• **Goal of the exercise**: Give every line below again, exactly as it appears.

• **Information provided**:
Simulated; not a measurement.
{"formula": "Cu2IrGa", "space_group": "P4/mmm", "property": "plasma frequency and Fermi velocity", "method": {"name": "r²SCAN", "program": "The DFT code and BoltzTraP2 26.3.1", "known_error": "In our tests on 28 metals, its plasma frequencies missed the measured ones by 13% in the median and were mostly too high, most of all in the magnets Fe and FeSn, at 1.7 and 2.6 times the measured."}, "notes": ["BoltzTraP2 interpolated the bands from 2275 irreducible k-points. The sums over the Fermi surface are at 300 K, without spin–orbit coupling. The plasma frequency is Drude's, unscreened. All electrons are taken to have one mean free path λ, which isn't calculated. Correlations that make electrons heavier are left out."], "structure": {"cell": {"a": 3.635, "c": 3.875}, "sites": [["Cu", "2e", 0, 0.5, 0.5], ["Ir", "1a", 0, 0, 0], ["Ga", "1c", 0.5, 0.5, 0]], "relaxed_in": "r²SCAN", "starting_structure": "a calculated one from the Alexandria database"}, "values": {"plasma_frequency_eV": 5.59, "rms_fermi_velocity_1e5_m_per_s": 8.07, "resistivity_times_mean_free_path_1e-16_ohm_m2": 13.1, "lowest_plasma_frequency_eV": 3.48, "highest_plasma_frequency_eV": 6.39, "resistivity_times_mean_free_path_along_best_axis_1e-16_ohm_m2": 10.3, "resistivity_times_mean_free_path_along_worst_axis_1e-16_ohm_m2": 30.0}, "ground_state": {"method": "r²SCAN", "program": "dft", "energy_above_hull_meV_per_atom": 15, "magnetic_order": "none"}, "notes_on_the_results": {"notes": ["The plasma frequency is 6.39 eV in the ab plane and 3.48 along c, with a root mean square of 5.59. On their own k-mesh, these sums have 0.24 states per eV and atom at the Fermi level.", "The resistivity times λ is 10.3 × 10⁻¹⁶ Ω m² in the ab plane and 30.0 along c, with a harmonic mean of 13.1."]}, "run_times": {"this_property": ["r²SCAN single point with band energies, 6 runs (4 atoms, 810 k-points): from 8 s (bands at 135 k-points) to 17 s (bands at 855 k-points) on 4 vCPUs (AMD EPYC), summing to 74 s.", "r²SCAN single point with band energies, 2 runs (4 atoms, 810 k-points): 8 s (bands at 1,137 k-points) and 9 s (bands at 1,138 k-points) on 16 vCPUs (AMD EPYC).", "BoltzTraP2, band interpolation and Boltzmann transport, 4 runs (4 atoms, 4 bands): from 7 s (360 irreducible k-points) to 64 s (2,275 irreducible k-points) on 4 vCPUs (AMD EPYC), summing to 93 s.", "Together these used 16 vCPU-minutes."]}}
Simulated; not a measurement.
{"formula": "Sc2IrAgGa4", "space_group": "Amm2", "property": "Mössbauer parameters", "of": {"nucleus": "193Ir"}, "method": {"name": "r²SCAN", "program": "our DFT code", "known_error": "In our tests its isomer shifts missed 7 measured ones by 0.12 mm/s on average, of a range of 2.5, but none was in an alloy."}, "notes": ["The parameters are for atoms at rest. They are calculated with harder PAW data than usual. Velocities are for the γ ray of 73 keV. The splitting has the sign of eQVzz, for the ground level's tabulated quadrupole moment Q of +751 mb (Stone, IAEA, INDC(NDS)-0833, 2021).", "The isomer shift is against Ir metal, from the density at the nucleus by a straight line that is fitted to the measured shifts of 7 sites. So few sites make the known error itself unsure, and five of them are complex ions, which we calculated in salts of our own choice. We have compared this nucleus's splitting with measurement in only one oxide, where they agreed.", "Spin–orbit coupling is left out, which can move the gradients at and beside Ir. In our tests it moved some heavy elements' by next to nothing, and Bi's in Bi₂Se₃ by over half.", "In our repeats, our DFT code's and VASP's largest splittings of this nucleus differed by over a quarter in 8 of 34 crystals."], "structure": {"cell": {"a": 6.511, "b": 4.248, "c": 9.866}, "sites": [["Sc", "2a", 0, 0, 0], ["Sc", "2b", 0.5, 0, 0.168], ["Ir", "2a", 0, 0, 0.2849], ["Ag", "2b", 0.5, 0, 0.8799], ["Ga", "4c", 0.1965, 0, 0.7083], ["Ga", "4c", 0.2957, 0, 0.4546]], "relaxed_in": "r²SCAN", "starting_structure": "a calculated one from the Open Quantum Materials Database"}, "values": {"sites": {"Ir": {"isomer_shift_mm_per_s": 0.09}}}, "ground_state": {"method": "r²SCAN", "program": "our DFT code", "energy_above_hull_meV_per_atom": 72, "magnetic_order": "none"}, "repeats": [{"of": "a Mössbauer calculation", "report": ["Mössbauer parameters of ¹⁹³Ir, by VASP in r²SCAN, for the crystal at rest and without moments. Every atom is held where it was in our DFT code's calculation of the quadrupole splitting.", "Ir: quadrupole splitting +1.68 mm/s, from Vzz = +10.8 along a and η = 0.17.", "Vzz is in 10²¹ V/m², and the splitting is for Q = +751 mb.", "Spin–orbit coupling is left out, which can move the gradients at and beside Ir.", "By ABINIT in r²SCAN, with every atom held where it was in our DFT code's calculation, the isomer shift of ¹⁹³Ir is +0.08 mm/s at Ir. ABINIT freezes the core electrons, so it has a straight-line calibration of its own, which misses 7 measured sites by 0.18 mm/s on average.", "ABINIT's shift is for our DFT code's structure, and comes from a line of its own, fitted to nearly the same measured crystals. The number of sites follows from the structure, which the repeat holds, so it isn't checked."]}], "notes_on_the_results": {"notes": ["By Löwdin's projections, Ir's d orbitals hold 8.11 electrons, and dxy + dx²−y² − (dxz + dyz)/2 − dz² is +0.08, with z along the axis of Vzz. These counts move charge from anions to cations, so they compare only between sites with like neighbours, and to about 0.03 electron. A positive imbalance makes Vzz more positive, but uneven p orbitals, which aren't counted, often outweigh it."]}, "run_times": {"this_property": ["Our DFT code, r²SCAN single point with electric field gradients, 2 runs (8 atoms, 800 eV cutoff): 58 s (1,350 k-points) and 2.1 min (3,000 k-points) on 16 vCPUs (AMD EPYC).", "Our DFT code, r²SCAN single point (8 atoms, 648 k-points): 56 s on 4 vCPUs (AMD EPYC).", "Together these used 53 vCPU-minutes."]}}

• **Answer space**:
Simulated; not a measurement.
{"formula": "Cu2IrGa", "space_group": "P4/mmm", "property": "plasma frequency and Fermi velocity", "method": {"name": "r²SCAN", "program": "The DFT code and BoltzTraP2 26.3.1", "known_error": "In our tests on 28 metals, its plasma frequencies missed the measured ones by 13% in the median and were mostly too high, most of all in the magnets Fe and FeSn, at 1.7 and 2.6 times the measured."}, "notes": ["BoltzTraP2 interpolated the bands from 2275 irreducible k-points. The sums over the Fermi surface are at 300 K, without spin–orbit coupling. The plasma frequency is Drude's, unscreened. All electrons are taken to have one mean free path λ, which isn't calculated. Correlations that make electrons heavier are left out."], "structure": {"cell": {"a": 3.635, "c": 3.875}, "sites": [["Cu", "2e", 0, 0.5, 0.5], ["Ir", "1a", 0, 0, 0], ["Ga", "1c", 0.5, 0.5, 0]], "relaxed_in": "r²SCAN", "starting_structure": "a calculated one from the Alexandria database"}, "values": {"plasma_frequency_eV": 5.59, "rms_fermi_velocity_1e5_m_per_s": 8.07, "resistivity_times_mean_free_path_1e-16_ohm_m2": 13.1, "lowest_plasma_frequency_eV": 3.48, "highest_plasma_frequency_eV": 6.39, "resistivity_times_mean_free_path_along_best_axis_1e-16_ohm_m2": 10.3, "resistivity_times_mean_free_path_along_worst_axis_1e-16_ohm_m2": 30.0}, "ground_state": {"method": "r²SCAN", "program": "dft", "energy_above_hull_meV_per_atom": 15, "magnetic_order": "none"}, "notes_on_the_results": {"notes": ["The plasma frequency is 6.39 eV in the ab plane and 3.48 along c, with a root mean square of 5.59. On their own k-mesh, these sums have 0.24 states per eV and atom at the Fermi level.", "The resistivity times λ is 10.3 × 10⁻¹⁶ Ω m² in the ab plane and 30.0 along c, with a harmonic mean of 13.1."]}, "run_times": {"this_property": ["r²SCAN single point with band energies, 6 runs (4 atoms, 810 k-points): from 8 s (bands at 135 k-points) to 17 s (bands at 855 k-points) on 4 vCPUs (AMD EPYC), summing to 74 s.", "r²SCAN single point with band energies, 2 runs (4 atoms, 810 k-points): 8 s (bands at 1,137 k-points) and 9 s (bands at 1,138 k-points) on 16 vCPUs (AMD EPYC).", "BoltzTraP2, band interpolation and Boltzmann transport, 4 runs (4 atoms, 4 bands): from 7 s (360 irreducible k-points) to 64 s (2,275 irreducible k-points) on 4 vCPUs (AMD EPYC), summing to 93 s.", "Together these used 16 vCPU-minutes."]}}
Simulated; not a measurement.
{"formula": "Sc2IrAgGa4", "space_group": "Amm2", "property": "Mössbauer parameters", "of": {"nucleus": "193Ir"}, "method": {"name": "r²SCAN", "program": "our DFT code", "known_error": "In our tests its isomer shifts missed 7 measured ones by 0.12 mm/s on average, of a range of 2.5, but none was in an alloy."}, "notes": ["The parameters are for atoms at rest. They are calculated with harder PAW data than usual. Velocities are for the γ ray of 73 keV. The splitting has the sign of eQVzz, for the ground level's tabulated quadrupole moment Q of +751 mb (Stone, IAEA, INDC(NDS)-0833, 2021).", "The isomer shift is against Ir metal, from the density at the nucleus by a straight line that is fitted to the measured shifts of 7 sites. So few sites make the known error itself unsure, and five of them are complex ions, which we calculated in salts of our own choice. We have compared this nucleus's splitting with measurement in only one oxide, where they agreed.", "Spin–orbit coupling is left out, which can move the gradients at and beside Ir. In our tests it moved some heavy elements' by next to nothing, and Bi's in Bi₂Se₃ by over half.", "In our repeats, our DFT code's and VASP's largest splittings of this nucleus differed by over a quarter in 8 of 34 crystals."], "structure": {"cell": {"a": 6.511, "b": 4.248, "c": 9.866}, "sites": [["Sc", "2a", 0, 0, 0], ["Sc", "2b", 0.5, 0, 0.168], ["Ir", "2a", 0, 0, 0.2849], ["Ag", "2b", 0.5, 0, 0.8799], ["Ga", "4c", 0.1965, 0, 0.7083], ["Ga", "4c", 0.2957, 0, 0.4546]], "relaxed_in": "r²SCAN", "starting_structure": "a calculated one from the Open Quantum Materials Database"}, "values": {"sites": {"Ir": {"isomer_shift_mm_per_s": 0.09}}}, "ground_state": {"method": "r²SCAN", "program": "our DFT code", "energy_above_hull_meV_per_atom": 72, "magnetic_order": "none"}, "repeats": [{"of": "a Mössbauer calculation", "report": ["Mössbauer parameters of ¹⁹³Ir, by VASP in r²SCAN, for the crystal at rest and without moments. Every atom is held where it was in our DFT code's calculation of the quadrupole splitting.", "Ir: quadrupole splitting +1.68 mm/s, from Vzz = +10.8 along a and η = 0.17.", "Vzz is in 10²¹ V/m², and the splitting is for Q = +751 mb.", "Spin–orbit coupling is left out, which can move the gradients at and beside Ir.", "By ABINIT in r²SCAN, with every atom held where it was in our DFT code's calculation, the isomer shift of ¹⁹³Ir is +0.08 mm/s at Ir. ABINIT freezes the core electrons, so it has a straight-line calibration of its own, which misses 7 measured sites by 0.18 mm/s on average.", "ABINIT's shift is for our DFT code's structure, and comes from a line of its own, fitted to nearly the same measured crystals. The number of sites follows from the structure, which the repeat holds, so it isn't checked."]}], "notes_on_the_results": {"notes": ["By Löwdin's projections, Ir's d orbitals hold 8.11 electrons, and dxy + dx²−y² − (dxz + dyz)/2 − dz² is +0.08, with z along the axis of Vzz. These counts move charge from anions to cations, so they compare only between sites with like neighbours, and to about 0.03 electron. A positive imbalance makes Vzz more positive, but uneven p orbitals, which aren't counted, often outweigh it."]}, "run_times": {"this_property": ["Our DFT code, r²SCAN single point with electric field gradients, 2 runs (8 atoms, 800 eV cutoff): 58 s (1,350 k-points) and 2.1 min (3,000 k-points) on 16 vCPUs (AMD EPYC).", "Our DFT code, r²SCAN single point (8 atoms, 648 k-points): 56 s on 4 vCPUs (AMD EPYC).", "Together these used 53 vCPU-minutes."]}}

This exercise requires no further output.